PORTER: –to just mention one case where I think it’s very clear that this was reported by the U.S. intelligence community, but reported in a way that indicates that they’re not at all sure about the evidence, in terms of the visual evidence from the videos supporting firmly the idea that there was a sarin or a nerve gas attack. And that is a statement in this August 31 report that says that there were videos that were sampled–samples of videos were viewed from 12 different locations where there was an alleged attack, and the statement was made that some of those videos clearly were filmed at the time and place where it was stated. Now, that’s a very strange statement to make, in the sense that it leaves one to infer that some of the videos were not clearly filmed at the time and place claimed. So that would suggest that the video evidence was much less convincing, much less dispositive than the paper of August 30 would like us to believe.
NOOR: So two follow-ups for you, Gareth. The first: talk more about the significance of the sourcing of intelligence from Israeli officials. They’re not exactly an impartial source here. They have–you know, they’re interested in seeing this attack go through by many accounts. And also, can you comment on how especially the U.S. media has reported on these intelligence claims and the claims of the U.S. government? You see how the U.S. government claimed that 1,500 people were killed in this gas attack when even, you know, European intelligence groups and even pro-opposition Syrian human rights groups dispute that claim and say that number totaled far less–instead of 1,500, approximately 400 or 500.
PORTER: Well, on the first question, it’s very interesting, of course, that the Israelis seem to be implicated in that reported intercepted conversation. As you’ve suggested, the Israelis are an interested party in this. We are pretty clear, in fact, that Benjamin Netanyahu and the Likud government would definitely like the United States to carry out a strike or a set of strikes against the Syrian government–the more the better, from their point of view.
And it’s also interesting that we know that the Israeli military and intelligence establishment includes a lot of people who question the Likud government’s policy toward Iran, which is the single biggest reason why they want the United States to strike Syria, in order to either weaken Iran or, even better, to provoke some kind of open confrontation between the United States and Iran. And there are Israelis, both in the intelligence community in Israel and in the military, that are very skeptical about this position. And I do not doubt that the person who reported this may have been someone who was one of those doubters, who wanted to out the people who were using this, presumably for Israel’s own interest.
And on the other question that you’ve posed–let’s see now. Remind me what that question was again.
NOOR: I wanted you to comment on how the U.S. media has been reporting the claims by the U.S. government. I mentioned the claim of the 1,500 dead in the gas attack and how that’s been disputed by many sources, including pro-opposition human rights groups.
PORTER: Well, absolutely. I mean, there are plenty of reports that conflict with this statement in the August 30 paper baldly stating that we believe that 1,429 people, precisely 1,429 people were killed in this attack.

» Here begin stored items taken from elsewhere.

First-principles data

* H12CuSnN2O6 (space group P-1), +1.5% biaxial strain in the (100) plane: PBEsol+D3 calculated VBM–CBM gap 0.70 eV
* ordered RbBr0.5I0.5 (space group P4/mmm, No. 123), constrained to the Cs2BrI lattice: HSE06@PBE calculated minimum direct band gap 4.029 eV
* cubic HgF2, under 2.5 GPa pressure: GW (G0W0@PBE) calculated minimum direct band gap 2.609 eV
* Ba2OTe (space group R-3m, No. 166): LDA electron band mass 0.43 mₑ
* rock-salt VC (space group Fm-3m): PBEsol V/N 8.7 Å3/atom [experiment: volume 9.14 Å³/atom (diffraction)]
* Mn3CoNi4 (space group Cmmm, No. 65): PBE (remark: doubtful) D(E) averaged from about 0.2 eV below to about 0.2 eV above EF 0.866 states/eV per atom, spin polarization near EF -33.75 %
* HfZr2SiO8 (space group C2/m, No. 12), under uniaxial strain of -2% in the [100] direction: AM05 calculated minimum direct band gap 2.674 eV
* YVAs2 (space group P4/mmm, No. 123), -1.5% (001) biaxial strain: PBEsol V/N 19.7 Å3/atom
* Zr2Al3C4 (space group P6_3/mmc, No. 194), -2% (11-20) biaxial strain: PBE V/N 11.7 Å3/atom
* SiBr4 (space group P21/c), +1.5% uniaxial strain along [001], other dimensions held: r²SCAN+D3(BJ) harmonic mean of the directional hole effective masses 2.370 mₑ
* Hf3Si3N8 (space group R3, No. 146): PBEsol harmonic mean of the directional hole effective masses 1.770 mₑ
* ordered Ga0.8Al0.2P (space group R3m, No. 160): LAK (remark: doubtful: it includes the strain energy of another functional's geometry) formation enthalpy -0.61 eV per atom
* Hf3WO8 (space group Pmmm): MACE-MPA-0 (machine-learned potential) lowest zone-center optical phonon frequency (negative if imaginary) -133.8 cm⁻¹
* ordered Ga0.5Al0.5P0.5Sb0.5 (space group P3m1, No. 156), +1.12% [1-100]/[0001] shear strain: PBEsol ⟨dNN⟩ 2.449 angstrom, shortest Sb–neighbor distance in the first coordination shell 2.585 angstrom, largest Sb–ligand distance in the first coordination shell 2.642 angstrom
* Rb3Ge3Br2ClI6 (space group Cm, No. 8), +0.75% (001) biaxial strain: PBEsol lattice parameter a 13.55 angstrom, lattice parameter b 8.316 angstrom, lattice parameter c 9.881 angstrom, theoretical density 4.276 g/cm^3, ⟨dNN⟩ 2.884 angstrom, shortest Br–neighbor distance in the first coordination shell 2.520 angstrom
* NbZrSi2O8 (space group I-4m2, No. 119): MACE-MPA-0 (machine-learned potential) (remark: without LO-TO splitting) ω_max(Γ) 960 cm⁻¹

And the figure is questionable both for its precision and as you’ve indicated, because it is several times higher than the figures that have been used by other sources, including both the British and French intelligence estimates or papers that have been published. So it’s extremely questionable.

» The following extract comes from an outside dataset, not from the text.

First-principles data

We ran HSE06 on an O vacancy (charge +1; the missing O was bonded to 4 In; nearest metals In at 1.9 Å, In at 2.1 Å, In at 2.3 Å, In at 2.8 Å and Zn at 3.8 Å) in a-In–Ga–Zn–O with cation ratio In:Ga:Zn = 3:1:1 (remark: not checked against measurements; a learned potential made the glass; the structure isn't a minimum in HSE06) and found that its energy relative to the mean of the two neighbouring charge states (positive if this form is never stable) is 0.86 eV.
We ran HSE06 (partly with r2SCAN force constants) + T-matrix and Boltzmann transport on W on In's site in ZnInGaO4 (R3m) (ordered model, charge +3, no free-carrier scattering, 1e20 defects/cm³) (remark: the same calculation in r2SCAN missed its lab check on dopants that give free carriers; the defect's scattering is probably a little low; the change in the bonds probably reaches beyond the atoms calculated; the real, disordered material conducts heat much less well) and found that its mean phonon-defect scattering rate (0.5 THz) is 0.15 ns⁻¹, its mean phonon-defect scattering rate (1 THz) is 2.5 ns⁻¹, its mean phonon-defect scattering rate (1.5 THz) is 120 ns⁻¹, its mean phonon-defect scattering rate (2 THz) is 180 ns⁻¹, its mean phonon-defect scattering rate (3 THz) is 93 ns⁻¹ and its mean phonon-defect scattering rate (4 THz) is 140 ns⁻¹.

And, by the way, the way in which it is presented in this paper clearly indicates that this is not coming from U.S. intelligence community. This is something that was inserted into the paper by the White House. The wording itself is very clearly indicating that this was separate from the part of the paper that comes from the intelligence community.
NOOR: Gareth Porter, thank you so much for joining us.
PORTER: Thank you, Jaisal.
NOOR: Thank you for joining us on The Real News Network.